I thought about my fitness over the years which looked more like an extremely checkered practice schedule with a month here or there, alternated with months of extreme dieting or excessive eating.  She wore her commitment like a badge of honor.  It inspired me.  I wondered what it would feel like if I could say at the end of five years that I went to the gym consistently, 4 or 5 times a week, without breaking and without starting over.  And relatively important was physical beauty and what I would look like 5 years and beyond. 

 

I decided to commit and proceeded in setting a date, writing out my goals and automating daily reminders using google.  Do or die I would succeed.  Little did I know what I was setting up myself for.  It wasn’t the first, brutal month of “pressing through the pain of change” , it was the months of capricious changes wrought by my other commitment to launching my fashion design business 2007. 

 

However, I remained consistent, never needing to start over, never needing another diet fad, never feeling bloated, never agonizing about weight or going on weight loss drives.  Dieting faded away, and so did weight gain worries.  With commitment I experienced more freedom from the dieting world or attention to the physical appearance. 

 

The most important shift I made was viewing exercise as essential to health.

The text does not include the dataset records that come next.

# Learned estimates of DFT results for possibly hypothetical materials (not simulated directly)

When Os₅Si₄ (No. 166) is calculated with ML-r2SCAN, the predicted band gap Eg is 0.00 eV.
When Ti3Nb2Zn3 (P-62m) is calculated with ML-r2SCAN, the predicted band gap Eg is 0.00 eV.
When ScPd₆O₈ (No. 225) is calculated with ML-r2SCAN, the predicted band gap Eg is 0.00 eV.
When In₂Ta₉Zr₆Na₆S₃₀ (No. 123) is calculated with ML-r2SCAN, the predicted band gap Eg is 0.00 eV.
When Lu3Pt2Zn9 (Immm) is calculated with ML-r2SCAN, the predicted band gap Eg is 0.00 eV.
When Sn₃Rh₄Te (No. 6) is calculated with ML-r2SCAN, the predicted band gap Eg is 0.00 eV.
When SnGePt2Se4S4 (P-1) is calculated with ML-r2SCAN, the predicted band gap Eg is 1.01 eV.
We ran ML-r2SCAN on Bi₂AgSe₃Cl (No. 11) and found that its predicted band gap Eg is 0.86 eV.
When AlLaB₅ (No. 99) is calculated with ML-r2SCAN, the predicted band gap Eg is 0.00 eV.
We ran ML-r²SCAN+D4 on Nb₂ON₂F (No. 69) and found that its predicted band gap Eg is 0.00 eV.
When Cs₂RbSi₄ (No. 139) is calculated with ML-PBEsol, the predicted band gap Eg is 0.12 eV.
When Au₈InZn₅Al₃ (No. 65) is calculated with ML-r2SCAN, the predicted band gap Eg is 0.00 eV.
When Zn₈O₁₃ (No. 148) is calculated with ML-r²SCAN+U+rVV10, the predicted band gap Eg is 1.85 eV.
We ran ML-r²SCAN+rVV10 on Rb2BaPaS4 (P2/m) and found that its predicted band gap Eg is 0.64 eV.
When Ca2MnCu4Ti3 (P-4m2) is calculated with ML-r2SCAN, the predicted band gap Eg is 0.00 eV.
We ran ML-r2SCAN on In₈KAs₇Te₂ (No. 166) and found that its predicted band gap Eg is 0.00 eV.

A fitted model's guesses for known or invented materials (not first-principles results):

[ML-r2SCAN] (001) NaBiTiO4 surface (P2_1/c, No. 14): valence band maximum below the vacuum level = 5.48 eV
[ML-r2SCAN] Y3Sb/a-HfSiO4 stack, interfacial oxygen 2 nm⁻² (remark: a learned potential made the glass): work of adhesion Wad for rigid separation = 2.82 J m-2
[ML-r2SCAN+rVV10] LaSc4S6 (Cmcm, No. 63): bulk modulus K = 91 GPa
[ML-r2SCAN] Rh impurity in Ru at T = 600 K: grain boundary segregation free energy = -0.19 eV
[ML-r2SCAN+rVV10] melt-quenched amorphous Zr28.4Ba3.8Ti2.4O65.4 (remark: a learned potential made the glass): dens. = 5.34 g cm⁻³
[ML-r2SCAN] Pd-doped hcp-Co at 900 K: grain boundary segregation free energy = -0.26 eV
[ML-r2SCAN+rVV10] Y2Ni4GaGe3 (P4mm), (100) surface: vacuum work function = 4.27 eV
[ML-r2SCAN+rVV10 with HSE06 band edges] berlinite-structured AlPO4(10−12) with a Rh(001) overlayer: n-type Schottky barrier = 3.21 eV
[ML-r2SCAN] Bi (I4/mmm, No. 139), dilute Al impurity: solution enthalpy referenced to the pure solute element = 0.62 eV
[ML-r2SCAN] Ni2Rh3Pt (C2/m): ħω_p = 5.18 eV
[ML-r2SCAN] BYO3 (R-3, No. 148): electronic dielectric permittivity εel (r2SCAN meta-GGA) = 3.31
[ML-r2SCAN+rVV10] Cs4TlSbCl12 (I41/amd): electron band mass = 0.96 m_e
[ML-r2SCAN] KNpO3 (R3m, No. 160): electron band mass = 4.2 m_e
[ML-r2SCAN+rVV10] (120) Li6MgIn2 surface (Pnnm, No. 58): surface formation energy = 0.72 J m-2
[ML-PBEsol] TiNb4Mo3 (P4/mmm, No. 123): electrical resistivity at 300 K = 16.2 uOhm cm
[ML-r2SCAN] AgGaSiO4 (R3, No. 146): electron band mass = 0.46 m_e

Machine-learning estimates for possibly hypothetical materials.

According to ML-DFT (r2SCAN), trigonal K3InSb2O6 (P-3m1, No. 164) has a hole effective mass mp* of 1.6 m_e.
At the ML-DFT (r2SCAN) level, trigonal Hf3Zr2Sn3O16 (P-3m1, No. 164) shows a static k value of 21.
At the ML-DFT (r2SCAN) level, the neutral Ru vacancy (VRu) in monoclinic RuIr2 (C2/m, No. 12) (Ru-rich growth conditions) shows a formation energy of 2.1 eV.
According to ML-hybrid DFT (HSE06), rhombohedral Sr2AuN (R-3m, No. 166) has an electronic dielectric constant of 9.
According to ML-DD-RSH-CAM, Sc replacing Cs (ScCs) in tetragonal CsZn4As3 (P4/mmm, No. 123) (remark: further charges may be stable) has an E(+1/0) - E_VBM of 0.9 eV.
According to ML-HSE06 + spin-orbit coupling, the Ga0.125In0.875As/Al0.875In0.125P heterojunction, pseudomorphic on In0.125Al0.875As(001) (remark: this method failed a lab check) has a conduction-band offset (In0.125Al0.875P minus In0.875Ga0.125As) of 0.5 eV.
At the ML-DFT (r2SCAN) level, tetragonal Mn2Al12Co2Ni27Pd3 (P4/mmm, No. 123) shows an intraband plasma frequency of 3.5 eV.
According to ML-DFT (r2SCAN), a Zr6FeAl2/ZnS (001) Schottky contact has an energy per unit interface area of -0.6 J/m².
{"formula": "interface of In0.3125Ga0.6875As0.5625Sb0.4375 with In0.4375Al0.5625As0.5P0.5, coherently strained to (001)-oriented GaAs", "xc": "ML-HSE06 + spin-orbit coupling", "remark": "this method failed a lab check", "conduction band discontinuity ΔE_c (positive if higher in the second layer) [eV]": 0.26}
{"formula": "AlRhIrZn", "sg": "F-43m", "xc": "ML-PBEsol + spin-orbit coupling", "electron-phonon resistivity at 300 K [micro-ohm cm]": 3.43}
{"formula": "YAs on GaN(000-1)", "xc": "ML-r²SCAN with HSE06 band edges", "remark": "this method failed a lab check", "Schottky barrier Φ_n [eV]": 0.73}
{"formula": "amorphous Ga7Ge5Se88", "xc": "ML-r²SCAN+rVV10", "remark": "a learned potential made the glass", "Young's modulus E [GPa]": 14.0}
CdTe/Hg0.125Cd0.875Te interface, (001) orientation, at the in-plane lattice constant of CdTe; ML-HSE06 + spin-orbit coupling (remark: this method failed a lab check); hole barrier from the first layer into the second -0.07 eV
La2O3 (#164), La vacancy diffusion, ion charge: 3, path: the easiest; ML-r2SCAN on a learned potential's paths; migration barrier 2.17 eV
Ba2Mg3F10 (#12), O_F; ML-r2SCAN with HSE06 band edges (remark: further charges may be stable); transition level above valence band (0/-1) 4.43 eV
Bi2Ti4O11 (100)/Gd3BiO3 (100) stack; ML-r2SCAN+rVV10 (remark: this method failed a lab check); work of separation 1.35 J/m²
Al2O3/largely disordered CrHf interface; ML-r²SCAN (remark: a learned potential made the glass; this method failed a lab check); effective work function 3.53 eV
TaNb4Mo5 (P4/mmm), (001) surface; ML-r²SCAN; work function 3.64 eV
RaBiO3 (#1); ML-r²SCAN; electronic permittivity by r2SCAN 7.30
CuBS2 (110)/SrWO4 (112) heterointerface; ML-r2SCAN+rVV10 with HSE06 band edges; valence offset (film less substrate) 3.05 eV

orthorhombic Ba3Cu4HgO8 [#40], (100) facet, from the bulk band edges by ML-DFT (r2SCAN) -> ionization potential 3.9 eV
monoclinic Sr3MnAl2O8 [#4], (201) facet, from the bulk band edges by ML-r2SCAN+U -> ionization potential 5.8 eV
tetragonal LaScO4 [#141], (101) facet, from the bulk band edges by ML-hybrid DFT (HSE06) -> ionization potential 5.6 eV
monoclinic SrHfV2O8 [#12], (11-2) facet, from the bulk band edges by ML-hybrid DFT (HSE06) -> ionization potential 8.7 eV
Ba3As2Se8 [R-3m], (01-12) surface, from the bulk band edges by ML-r2SCAN+rVV10 -> ionization potential 5.0 eV
rhombohedral NdGaO3 [#167], (10-14) facet, from the bulk band edges by ML-hybrid DFT (HSE06) (remark: 4f levels left out) -> ionization potential 7.7 eV
tetragonal NaMgP [#129], (101) facet, from the bulk band edges by ML-DFT (r2SCAN) -> ionization potential 3.3 eV
cubic BGa7Sb8 [#216], (100) facet, from the bulk band edges by ML-r2SCAN+rVV10 -> ionization potential 4.4 eV
triclinic Ag15As3P2O20 [#1], (-111) facet, from the bulk band edges by ML-DFT (r2SCAN) -> ionization potential 5.8 eV
rhombohedral KPaAs2 [#166], (01-15) facet, from the bulk band edges by ML-DFT (r2SCAN) -> ionization potential 4.1 eV
AgAlTe2 [I-42d], (001) surface, from the bulk band edges by ML-hybrid DFT (HSE06) -> ionization potential 5.9 eV
monoclinic Al2Pd4Pb3C12 [#7], (010) facet, from the bulk band edges by ML-hybrid DFT (HSE06) -> ionization potential 4.5 eV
According to ML-r²SCAN+U shifted to the HSE06 gap, GeI3 (space group C2/c) has a refractive index nc at 589 nm of 2.45.

At the ML-r²SCAN level, RuGa (space group Pm-3m) shows a C_abs/V of a small sphere in water (700–1350 nm) of 6.23 μm²/μm³.

At the ML-r²SCAN level, S3Ni6Ge2P4 (space group Immm) shows a DOS(EF) of 0.442 per eV per atom.

According to ML-r²SCAN+rVV10 and r²SCAN, In8SiGe3Te12 (space group R-3) has a wavenumber of the highest-lying longitudinal polar phonon of 295 1/cm.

Properties predicted by machine learning for real and hypothetical materials.

crystal	space group	case	method	remark	charge-state transition level (0/1-) referenced to the VBM [eV]
Al10 Ba3 Ga2 O21	Ia-3d	vacancy on the Ba sublattice	ML-HSE06	further charges may be stable	0.94
Ac1 K1 Li1 Nb1 O5	P4/nmm	substitutional In on the Ac site	ML-r2SCAN with HSE06 band edges	further charges may be stable	3.84
Au2 Ba1 S4 Sn1	C222_1	substitutional Co on the S site	ML-DD-RSH-CAM	further charges may be stable	1.27
Bi3 La1 Se6	P2_1/m	substitutional Sn on the Bi site	ML-HSE06	further charges may be stable	0.59
ScNbO4	P2/c	O vacancy	ML-HSE06	further charges may be stable	4.51
CsTeSe3	P21/c	As on Se's site	ML-r2SCAN+rVV10 with HSE06 band edges	further charges may be stable	0.26
MgAl2C2	P-3m1	Li on Mg's site	ML-HSE06	further charges may be stable	0.00
Cd3 O5 Si1	P4/nmm	substitutional N on the O site	ML-HSE06	further charges may be stable	1.42
O3 Sn1 Zn1	R3c	substitutional Ni on the Sn site	ML-HSE06	further charges may be stable	1.56
Cu1 O3 Sn1	P2_1/m	substitutional Cr on the Cu site	ML-HSE06	further charges may be stable	2.96
M-type TbTaO4	-	substitutional W on the Ta site	ML-HSE06	further charges may be stable; 4f levels left out	4.57
wurtzstannite Cu2ZnSiSe4	-	substitutional Be on the Si site	ML-r2SCAN with HSE06 band edges	further charges may be stable	0.09
In1 O6 Sr2 Ta1	I4/m	native O interstitial	ML-r2SCAN with HSE06 band edges	further charges may be stable	2.73
Ni1 O3 Ti1	R-3	vacancy on the O sublattice	ML-HSE06	further charges may be stable	3.85
Gd1 O4 Sb1	P2_1/c	substitutional Ge on the Sb site	ML-r2SCAN with HSE06 band edges	further charges may be stable	1.40
Ba2 F6 H6 O4 Se18	P2_1/c	vacancy on the O sublattice	ML-DD-RSH-CAM	further charges may be stable	2.60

This did not happen right away because it is hard to work out, while dealing with losses,  changes, depression and other lifestyle issues, but as I forced myself to honor this commitment, I began to need exercise to deal with losses, changes, depression or life’s problems.  I stopped, having pms weight gain, fat days, breakup food binge, job change weight gain etc.  A commitment starts one day at a time. 

 

You too can commit to making exercise apart of your life for the long term.  What would it feel like to never have to start a weight management plan you started ten times already?  That is the goal, not weight loss, not body building, not dieting, it is discipline through commitment.  Maybe those words are too big to make you care this long term solution:  think of it in smaller terms.  Each day, I will find the will power to continue the fitness goal I started and just for today, all that is required is that I do it!